Aruban authorities have arrested a new suspect in the case of missing Alabama teen Natalee Holloway, the prosecutor’s office said Friday.
/ Source: The Associated Press

A judge on Saturday ordered the teenage son of a prominent justice official and two of his friends to stay in jail for at least another week while investigators search for clues in the disappearance of a young Alabama woman.

A disc jockey on an Aruban tourist party boat who also has been detained in the case was to appear before a judge Monday, the attorney general’s spokeswoman Mariaine Croes said as the search for 18-year-old Natalee Holloway neared the end of three weeks.

Under Dutch law, which Aruba follows as a Dutch protectorate, authorities can detain individuals for up to 116 days without filing formal charges. A judge must review the case after the first 10 days, and then periodically after that.

Holloway, of Mountain Brook, Ala., disappeared in the early hours of May 30, the last day of a five-day vacation with 124 other students to celebrate their high school graduation.
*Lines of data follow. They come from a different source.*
When Ac4PdTl12 (Im-3m) is calculated with r2SCAN, the E_form is -0.39 eV atom⁻¹.
When LaYTe (I4/mmm) is calculated with PBE, the E_form is -0.90 eV atom⁻¹.
We ran PBEsol on CaCoSi2 (Cmcm) and found that its E_form is -0.59 eV atom⁻¹.
When TlInSe2 (thallium indium diselenide) (Pmmn) is calculated with r2SCAN+rVV10, the E_form is -0.64 eV atom⁻¹.
When K2B12H3I9 (R3) is calculated with r2SCAN, the E_form is -0.48 eV atom⁻¹.
We ran r2SCAN+rVV10 on Cs2PbBi2Te5 (R-3m) and found that its E_form is -0.69 eV atom⁻¹.
We ran r2SCAN+rVV10 on yellow thallium iodide and found that its E_form is -0.72 eV atom⁻¹. In the lab, it shows a formation enthalpy of -29.7 kcal/mol (298 K).
We ran r2SCAN on Pb6Sn(CO3)7 (P63) and found that its E_form is -1.45 eV atom⁻¹.
When SnICl (Pnma) is calculated with r2SCAN+rVV10, the E_form is -0.89 eV atom⁻¹.
We ran r2SCAN on Zr12IrSb3 (P1) and found that its E_form is -0.55 eV atom⁻¹.
When MoRe2B (Cmcm) is calculated with r2SCAN, the E_form is -0.28 eV atom⁻¹.
When SrAg2H (P-6m2) is calculated with r2SCAN, the E_form is -0.18 eV atom⁻¹.
We ran LDA on Ca2MgN (R-3m) and found that its E_form is -0.74 eV atom⁻¹.
We ran r2SCAN on Cs2SnTe5 (I4/mcm) and found that its E_form is -0.68 eV atom⁻¹.
We ran r2SCAN+rVV10 on CaPb3Br8 (R-3m) and found that its E_form is -1.33 eV atom⁻¹.
We ran r2SCAN on HoCu3I6 (Pmn21) and found that its E_form is -0.76 eV atom⁻¹.
We ran r2SCAN+rVV10 on Cu2MnHfS4 (Pm) and found that its E_form is -1.03 eV atom⁻¹.
When NaScO2 (Fddd) is calculated with r2SCAN, the E_form is -3.09 eV atom⁻¹.
When LuCuS2 (Pnma) is calculated with HSE06, the E_form is -1.55 eV atom⁻¹.
When BaCuScTe3 (Cmcm) is calculated with HSE06, the E_form is -1.38 eV atom⁻¹.
We ran r2SCAN on LaZrTaO6 (P321) and found that its E_form is -3.57 eV atom⁻¹.
When Ba4PdTe3 (Im-3m) is calculated with r2SCAN+rVV10, the E_form is -1.56 eV atom⁻¹.
We ran r2SCAN+rVV10 on KBr3 (Pnnm) and found that its E_form is -1.02 eV atom⁻¹.
We ran PBEsol on Ca2N (dicalcium nitride) (P-3m1) and found that its E_form is -0.84 eV atom⁻¹.
We ran r2SCAN on Nb6CuGe (Pm-3) and found that its E_form is -0.10 eV atom⁻¹.
We ran r2SCAN on SrNiF6 (R-3m) and found that its E_form is -2.74 eV atom⁻¹.
We ran r2SCAN+rVV10 on SrNi2Si (Pmmn) and found that its E_form is -0.50 eV atom⁻¹.
When ordered Na0.5Li0.5AlTe2 (I-4) is calculated with r2SCAN, the E_form is -0.83 eV atom⁻¹.
When Tl5O2Br (P21/m) (no spin) is calculated with r2SCAN+rVV10, the E_form is -0.71 eV atom⁻¹.
When NaSn (P4/mmm) is calculated with r2SCAN+rVV10, the E_form is -0.22 eV atom⁻¹. Measurements on NaSn (I41/acd) find a formation enthalpy of -12 kcal/mol (298 K).
We ran r2SCAN on delafossite silver aluminate (R-3m) and found that its E_form is -2.18 eV atom⁻¹.
We ran r2SCAN+rVV10 on CaSnPBr (R3m) and found that its E_form is -1.20 eV atom⁻¹.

Simulation summary

According to r²SCAN, an O atom (bonded to 1 In, 1 Ga and 2 Zn at 1.83 to 2.32 Å) in glassy InGaZnO₄ (quenched sample no. 4, free of defects) (remark: such values missed their lab check; a learned potential made the glass) has a ¹⁷O NMR quadrupolar coupling parameter C_Q of -2.79 MHz and a quadrupolar asymmetry parameter η_Q of 0.87.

First-principles data

| Compound | Space group | System | Theory | Remark | Result |
|---|---|---|---|---|---|
| CdO₆Sn₂Zn | Cm, No. 8 | - | PBE | - | calculated smallest direct gap 1.052 eV |
| Cs₂F₄I₂Zr | P4/mmm, No. 123 | keeping the Cs₂ZrF₄Br₂ lattice | PBE | - | mean NN distance 2.641 Å; mean bond length between the I site and its 8 nearest neighbours 3.467 Å |
| ordered Hf₀.₇₅Zr₀.₂₅O₂ | Amm2, No. 38 | +1% [001] uniaxial strain | PBE | - | cell volume per atom 11.4 Å3/atom |
| CoAgSi2 | Pmn21 | at 6 GPa | PBEsol | - | cell volume per atom 13.2 Å3/atom |
| Ta2TiC3 | Immm | - | LDA | - | electronic density of states near the Fermi level (within about 0.2 eV) 0.312 states/eV per atom |
| K2CuAs | Cmcm | at 3 GPa | PET-MAD-S 1.6 (machine-learned potential) | - | cell volume per atom 25.0 Å3/atom |
| Sc2Ni2Sn | P4/mbm | - | PBE | - | heat of formation -0.61 eV per atom |
| Mo₃S₈Sn | Imm2, No. 44 | +2.25% equibiaxial strain in (010) | PBE+D3(BJ) | - | electronic density of states near the Fermi level (within about 0.4 eV) 0.224 states/eV per atom; E_strain 12.31 meV/atom; ⟨σ_∥⟩ (tension positive) 4.557 GPa |
| Al₂NbNi | I4̄m2, No. 119 | (001) plane strained biaxially by +3%, remaining dimensions unchanged | PBEsol | without LO-TO splitting | maximum zone-center phonon frequency (no LO-TO splitting) 345 cm⁻¹ |
| Mo₂O₁₂ReTe | I4mm, No. 107 | - | PET-OMAD-S (machine-learned potential) | - | cell volume per atom 14.5 Å3/atom |
| Ba2InNbO6 | P4/mmm | - | SevenNet-l3i5 (machine-learned potential) | - | heat of formation -2.50 eV per atom |
| B₅N₂P₃ | Imm2, No. 44 | - | GFN1-xTB (tight binding) | - | calculated smallest direct gap 2.264 eV |
| Bi₂GeSeTe₃ | - | two-dimensional crystal | WC | doubtful | valence band maximum below the vacuum level 5.11 eV |
| B₂GaN₄Sc | P4̄2m, No. 111 | +0.8% [110] uniaxial strain | PBEsol | - | m_e* 1.09 m_0 |
| BaCaO₆Ti₂ | P4/mmm, No. 123 | - | PBEsol | - | cell volume per atom 12.0 Å3/atom |
| O₆Pb₂SnTi | R3m, No. 160 | - | PBE | - | cell volume per atom 13.5 Å3/atom |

Calculated properties

Formula, System, Method, Remark, Bond length of the newly formed Cl–Zn bond in the product state [Å]
"(101̄0) surface of fluorinated wurtzite-type ZnO, 11.9 F atoms/nm²", "ligand transfer F* + SiCl3(CH3) → Cl* + SiFCl2(CH3), which hands Cl to a top Zn atom (originally bonded to 4 F and 1 O), cell area 1.34 nm²", r²SCAN+rVV10, "the surface is metastable, as it has a lower form", 2.29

She has not been found, but investigators refused to say if they thought Holloway was dead. Her mother, Beth Holloway Twitty, has said she will continue to believe Holloway is alive until she has proof otherwise.

The judge on Saturday extended the detention of Joran van der Sloot, 17, and brothers, Deepak Kalpoe, 21, and Satish Kalpoe, 18, for eight days, Croes said.

Another man detained
A fourth man who was detained Friday was identified by his boss as Steve Gregory Croes, a 26-year-old disc jockey on a privately owned party boat. He was arrested early Friday, a day after being contacted by police and giving them a statement, the boat’s owner Marcus Wiggins told The Associated Press. The detainee is not related to the attorney general’s spokeswoman.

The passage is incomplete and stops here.